The nanomorphology of the high mobility polymer poly{[N,N′‐bis(2‐octyldodecyl)‐1,4,5,8‐naphthalenedicarboximide‐2,6‐diyl]‐alt‐5,5′‐(2,2′‐bithiophene)} P(NDI2OD‐T2) in thin films is explored as a function of different annealing conditions and correlated to optical and electrical properties. While nanofibrils with face‐on orientation in form I are obtained directly after spin‐coating and annealing below the melt transition temperature, clear evidence of lamellar structures is found after melt‐annealing followed by slow cooling to room temperature. Interestingly these structural changes are accompanied by distinct changes in the absorption patterns. Electron diffraction measurements further show clear transitions towards predominant edge‐on oriented chains in form II upon melt‐annealing.
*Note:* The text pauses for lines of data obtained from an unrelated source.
# Properties predicted by machine learning for known or invented materials (not first-principles results)

C32H34 in Pnma by ML-DFT (r2SCAN) -> conduction-band polaron binding energy 80 meV
ZrO2/Sc2O3-doped HfO2 glass (4.1 mol% ZrO2 and 2.6 mol% Sc2O3) by ML-r2SCAN+rVV10 (remark: a learned potential made the glass) -> average cation CN 6.43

- CsNaThF6 [P-3, No. 147]: ML-r²SCAN ε_inf 2.21
- HfTaNbWSeS4 [Cm, No. 8]: ML-r2SCAN+rVV10 unscreened plasma frequency 1.07 eV
- Sr5As3O12F apatite, v_F defect: ML-r2SCAN with HSE06 band edges (remark: further charges may be stable) ε(+/0) − E_v 4.57 eV
- glassy cobalt-zirconium-chromium (79 at.% Co, 18 at.% Zr and 3 at.% Cr): ML-r²SCAN (remark: a learned potential made the glass) dens. 8.29 g/cm³
- Ca7Mg(O2)8 [P1, No. 1]: ML-r²SCAN (remark: without LO-TO splitting) highest-frequency Γ mode without LO–TO splitting 959 cm-1
- Lu8Hf3Se18 [C2/m, No. 12], neutral v_Se defect, in the selenium-rich limit: ML-r²SCAN formation energy 4.18 eV
- HfO2 with a Ru3Lu metal gate, interfacial oxygen 4.5 nm⁻²: ML-r²SCAN (remark: a learned potential made the glass; this method failed a lab check) effective metal work function 4.22 eV
- MgGaBO4 [Cmcm, No. 63]: ML-HSE ε_inf 3.11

Surrogate-model predictions for materials that may not exist (not simulated directly).

When ScB₁₂/AlGaSb₂(110) is calculated with ML-r2SCAN with HSE06 band edges (remark: this method failed a lab check), the n-type Schottky barrier height is 0.33 eV. We ran ML-r2SCAN+rVV10 on tetragonal ordered Ba₄Sb₀.₅As₂.₅ (No. 82) and found that its rigidity modulus is 16.7 GPa. We ran ML-r2SCAN on orthorhombic Cs₉Tl₃Cu₄O₈ (No. 33) and found that its rigidity modulus is 7.6 GPa. We ran ML-r2SCAN+rVV10 on tetragonal Pd₂AuBi (No. 123) and found that its rigidity modulus is 23.2 GPa.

## Zr6FePa (space group Pm-3)
ML-r2SCAN results
magnon bandwidth: 102 meV

## rhombohedral W₄TaSe₁₀ (space group R3m)
ML-r²SCAN+rVV10 results
widest phonon gap: 2 cm-1

## Cu3VSe4 (space group P-43m)
ML-HSE06 results
volume: 22.3 Å³/atom

## RbZrAsSe (space group R3m)
ML-HSE06 results
estimated least direct gap: 1.53 eV

## trigonal Zr₄Ga₆Te₃Pd₉Pt₁₀ (space group P3̄m1)
ML-r²SCAN+rVV10 results
lowest plasma frequency: 1.25 eV

## tetragonal Zn₃CaS₄ (space group I4̄2m)
ML-HSE06 results
estimated least direct gap with spin-orbit coupling: 3.37 eV

## orthorhombic BeMgGe₂N₄ (space group Pmmm)
ML-r2SCAN results
net magnetic moment: 0.000 μB/atom

## Zn2InCu6Ag8 (space group I4/mmm)
ML-r2SCAN results
highest plasma frequency: 7.81 eV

{"compound": "Pb2MgWO6", "space_group": "Fm-3m", "system": "(110) surface", "method": "ML-r2SCAN", "ionization potential [eV]": 6.4}
{"compound": "SrHfS3", "space_group": "C2/m", "system": "(40-1) surface", "method": "ML-r2SCAN+rVV10", "ionization potential [eV]": 5.9}
{"compound": "(100) ZnGaAlSe₄ surface", "space_group": "I4̄, #82", "method": "ML-r2SCAN+rVV10", "ionization potential [eV]": 6.1}
{"compound": "Cu2GeSiS4", "space_group": "Pmc21", "system": "(110) surface", "method": "ML-r2SCAN", "ionization potential [eV]": 5.2}
{"compound": "MnTi2O6", "space_group": "Pbcn", "system": "(310) surface", "method": "ML-r2SCAN+U", "ionization potential [eV]": 7.3}
{"compound": "Zn2SiSe4", "space_group": "I-4", "system": "(100) surface", "method": "ML-r2SCAN+rVV10", "ionization potential [eV]": 5.9}
{"compound": "(101̄) Zn₂Sn₂BSbAs₄ surface", "space_group": "P1̄, #2", "method": "ML-r2SCAN", "ionization potential [eV]": 4.8}
{"compound": "Tl2MgSnS4", "space_group": "I-42m", "system": "(102) surface", "method": "ML-r2SCAN+rVV10", "ionization potential [eV]": 5.4}
{"compound": "K2RuTaO6", "space_group": "Cmmm", "system": "(100) surface", "method": "ML-r2SCAN", "ionization potential [eV]": 3.9}
{"compound": "(112) KLiTe surface", "space_group": "P4/nmm, #129", "method": "ML-r2SCAN+rVV10", "ionization potential [eV]": 4.3}
{"compound": "(131) Sr₅ZnO₆ surface", "space_group": "C2/m, #12", "method": "ML-r2SCAN", "ionization potential [eV]": 3.8}
{"compound": "(101̄) Sr₂RhSe₃F surface", "space_group": "P2₁/c, #14", "method": "ML-r2SCAN", "ionization potential [eV]": 4.3}
{"compound": "(120) Ag₂CuPSe₂S₂ surface", "space_group": "Pmn2₁, #31", "method": "ML-r2SCAN+rVV10", "ionization potential [eV]": 5.2}
{"compound": "BiAsO3", "space_group": "P21/m", "system": "(10-1) surface", "method": "ML-r2SCAN+rVV10", "ionization potential [eV]": 5.5}
{"compound": "Y2O3", "space_group": "Pccn", "system": "(010) surface", "method": "ML-r2SCAN", "ionization potential [eV]": 5.3}
{"compound": "(112̄) TlCuPSe₃ surface", "space_group": "P2₁/c, #14", "method": "ML-r2SCAN+rVV10", "ionization potential [eV]": 5.2}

Estimates, from a fitted model

# ML-estimated forbidden gap [eV]; ML-estimated volume per atom [Å³ per atom]; ML-estimated Debye temperature [K]; ML-estimated high-frequency relative permittivity; ML-estimated elastic modulus [gigapascals]
Cd0.5Ba0.5Se 2.29, 30, 195, 6.1, 51
Cu3SbTe2Cl6 1.77, 25, 184, 5.6, 30.0
CdAg4Ge2Te7 0.37, 30, 154, 12, 34.8
Ba0.75La2.25Te4 1.27, 35, 187, 9, 58
Co2K2Te2O9 2.55, 14.7, 333, 3.1, 78
Ce0.05Sm0.95NbO4 4.89, 13.0, 413, 4.6, 149
Fe0.051Cd0.119ZrSe2 0.87, 25, 218, 10, 58
Fe0.1Mn0.9Te 1.44, 26, 188, 11, 48.5
ZrS2F12 6.77, 14.9, 195, 2.1, 16.9
Rb1.94K0.06SnBr6 2.92, 34, 126, 3.2, 15.7
NaPCd 1.07, 22, 287, 9, 63
Mg3Sb1.46Bi0.54 0.35, 27, 208, 13, 38.6
Sb3ClO4 3.12, 18.4, 230, 4.7, 46.0
Zn(BiO2)2 2.55, 15.5, 243, 5.2, 74
Zn0.99Be0.01O 3.31, 12.0, 429, 3.7, 119
GeSe0.49Te0.51 0.65, 25, 184, 17, 36.9
Zn0.64Mn0.36Ga2Se4 2.41, 24, 245, 6.5, 61
RbLaCdS3 3.24, 29, 204, 4.6, 40.6
RbLiCdS2 2.95, 24, 256, 4.2, 47.4
KHgPO4 3.83, 14.7, 267, 3.0, 55
GePtS3 1.96, 21, 215, 7.9, 46.6
Cs0.99Rb0.01Cl [No. 221] 8.15, 35, 173, 2.6, 23.9
Ba3Na6ZnTeSe6 2.70, 29, 218, 4.6, 44.3
Al0.17In0.83P [No. 216] 1.81, 24, 321, 9, 90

hexagonal BaW3N6 (space group P6_3/mcm) was studied in ML-r2SCAN+rVV10, where its formation energy equals -0.51 eV/atom.

Within ML-r2SCAN+U, CoP4O12 (space group P-1) is found to have a formation energy of -2.01 eV/atom.

Sc4ZnIn7Pd33Au28 (space group P4/nmm) was studied in ML-r²SCAN, where its formation energy equals -0.43 eV/atom.

monoclinic Mg2TaCu3Ni5Au8 (space group P2/m) was studied in ML-r²SCAN, where its formation energy equals -0.17 eV/atom.

Within ML-r²SCAN, monoclinic Dy3Rh7Si4 (space group C2/m) is found to have a formation energy of -1.09 eV/atom.

Within ML-r²SCAN, cubic InTm3N4 (space group Pm-3m) is found to have a formation energy of -1.55 eV/atom.

monoclinic Ca3Mg8AlPt5 (space group C2/m) was studied in ML-r²SCAN, where its formation energy equals -0.71 eV/atom.

Within ML-r²SCAN, X1-Lu2SiO5 is found to have a formation energy of -3.60 eV/atom.

rhombohedral Co4ZnSi3 (space group R3) was studied in ML-r²SCAN, where its formation energy equals -0.33 eV/atom.

Within ML-r²SCAN, Cd2Sn3O8 (space group P4332) is found to have a formation energy of -1.63 eV/atom.

Zr4RhPt (space group I422) was studied in ML-r²SCAN, where its formation energy equals -0.70 eV/atom.

cubic Ca2Mg2OF6 (space group Fd-3m) was studied in ML-r²SCAN, where its formation energy equals -3.80 eV/atom.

# Approximate values from a learned model

Formula & Theory & Remark & Work of separation W_sep [J/m^2] \\
\hline
hexagonal Zr(10-10) grown on tetragonal AuI(001) & ML-r2SCAN+rVV10 & this method failed a lab check & 2.2 \\
Pnma SrSnO3(001) on F-43m GaN(100) & ML-r2SCAN+rVV10 & this method failed a lab check & 3.5 \\
tetragonal CuInTe2(110) grown on cubic Cu(110), coincidence cell 4 & ML-r2SCAN+rVV10 & this method failed a lab check & 1.7 \\
hexagonal Ti3Se4(10-10) grown on cubic CoSi2(111) & ML-r2SCAN+rVV10 & this method failed a lab check & 1.6 \\
cubic CdSe(110) grown on cubic La2O3(110) & ML-r2SCAN+rVV10 & this method failed a lab check & 0.7 \\
P-4m2 InGaAs2(112) [zincblende (110)] on R-3m Ba3V2O8(01-12) & ML-r2SCAN+rVV10 & this method failed a lab check & 0.8 \\
R-3c TeO3(10-11) on Fddd TiSi2(010) & ML-r2SCAN+rVV10 & this method failed a lab check & 4.9 \\
tetragonal TiSb2(110) grown on cubic FeSi(100) & ML-r2SCAN+rVV10 & this method failed a lab check & 2.7 \\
- Hg2BeTe3 in #36: ML-r²SCAN formation energy -0.28 eV per atom
- RbFrZnH4 in #11: ML-r²SCAN mean electron effective mass 0.64 electron masses
- interface of CaSnO3 with Pb0.5Sr0.5TiO3, (001) orientation, at the in-plane lattice constant of BaTiO3: an ML model of a dielectric-dependent hybrid + SOC (remark: this method failed a lab check) hole barrier from the first layer into the second -1.81 eV
- Ni2TiGa in #225: ML-r2SCAN+rVV10 bulk modulus 193 GPa
- NaBaAlS3 in #62, (1 0 1) face, from the bulk band edges: ML-r²SCAN ionization potential 5.01 eV
- Sr3Lu4PbO10 in #99: ML-r²SCAN hole mass 1.16 m_e
- Ba2Bi2O5 in #102: ML-r²SCAN electronic permittivity 5.15
- Co43Al35Ta11B11 amorphous alloy (at.%): ML-r²SCAN (remark: a learned potential made the glass) density 7.65 g/cm³
- BL MgAl2Se4: ML-r2SCAN+rVV10 (remark: this method failed a lab check) work of separation 0.234 J/m²
- Hf7TiO16 in P1, Al on Ti's site: ML-HSE (remark: further charges may be stable) transition level above valence band (0/-1) 0.97 eV
- Mg2TaO4 in #71: ML-r²SCAN hole mass 1.72 m_e
- Ni2FO6 in #5: ML-r2SCAN+U shear modulus 22.0 GPa
- Sr3WO6 in #148, at T = 300 K: ML-r²SCAN isotopically pure lattice thermal conductivity 5.6 W/(m K)
- interface of Al0.875In0.125N with Ga0.6875Al0.3125N, (0001) orientation, at the in-plane lattice constant of Al0.375Ga0.625N: ML-HSE06 + SOC (remark: this method failed a lab check) hole barrier from the first layer into the second -0.23 eV
- V28Au12Si2C21 in #2, (0 0 1) face: ML-RPBE adsorption energy of C by RPBE 3.59 eV
- Pm-3m FeNi3(110) on I4/mmm SrO2(001): ML-r2SCAN+rVV10 (remark: this method failed a lab check) work of separation 4.05 J/m²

# Approximate values from a learned model for real and hypothetical materials

When LaH₃Si₃O₆ [R3m, rhombohedral] is calculated with ML-r²SCAN+U, the predicted slope of the minimum direct gap vs. ln(V/V_0) is -3.15 eV.
When Sc₄PdNi₃ [P4/mmm, tetragonal] is calculated with ML-DFT-r2SCAN, the Im ε_inter at ħω = 3 eV is 10.0.
We ran ML-DFT-r2SCAN on Y2SnSe [Pmmn] and found that its Im ε_inter at ħω = 1.5 eV is 13.5.
We ran ML-DFT-r2SCAN on Hf2ZrCuV2Al3 [Amm2] and found that its intensity reflection coefficient at 650 nm is 55.9 %.
When IrInO₄ [P2₁/c, monoclinic] is calculated with ML-DFT-r2SCAN, the volume is 11.6 Å³/atom.
When InSe(0001) (P6₃/mmc) covered by cubic HfRu(100) is calculated with ML-r²SCAN+rVV10 with HSE06 band edges (remark: this method failed a lab check), the Schottky barrier height for holes is 0.53 eV.
When SnBaSi₃O₉ [Cc, monoclinic] is calculated with ML-r²SCAN+U, the predicted minimum direct band gap is 4.80 eV.
When CoNi₂Ta₂ [I4/mmm, tetragonal] is calculated with ML-DFT-r2SCAN, the absolute spin polarisation at the Fermi level is 0.2 %.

Large‐scale alignment with dichroic ratios up to 10 and improved order is achieved by high temperature rubbing and subsequent post‐rubbing annealing. These highly oriented morphologies allow anisotropic in‐plane charge transport to be probed with top‐gate transistors parallel and perpendicular to the polymer chain direction. Mobilities up to 0.1 cm2 V‐1 s‐1 are observed parallel to the polymer chain, which is up to 10 times higher than those perpendicular to the polymer chain. Large‐scale alignment of a high mobility, n‐type donor–acceptor polymer is achieved by high temperature rubbing of thin films, while post‐rubbing thermal annealing protocols strongly dictate the texture. These highly ordered and oriented layers exhibit anisotropic charge transport with enhanced electron mobilities along the polymer backbone as compared to the perpendicular direction.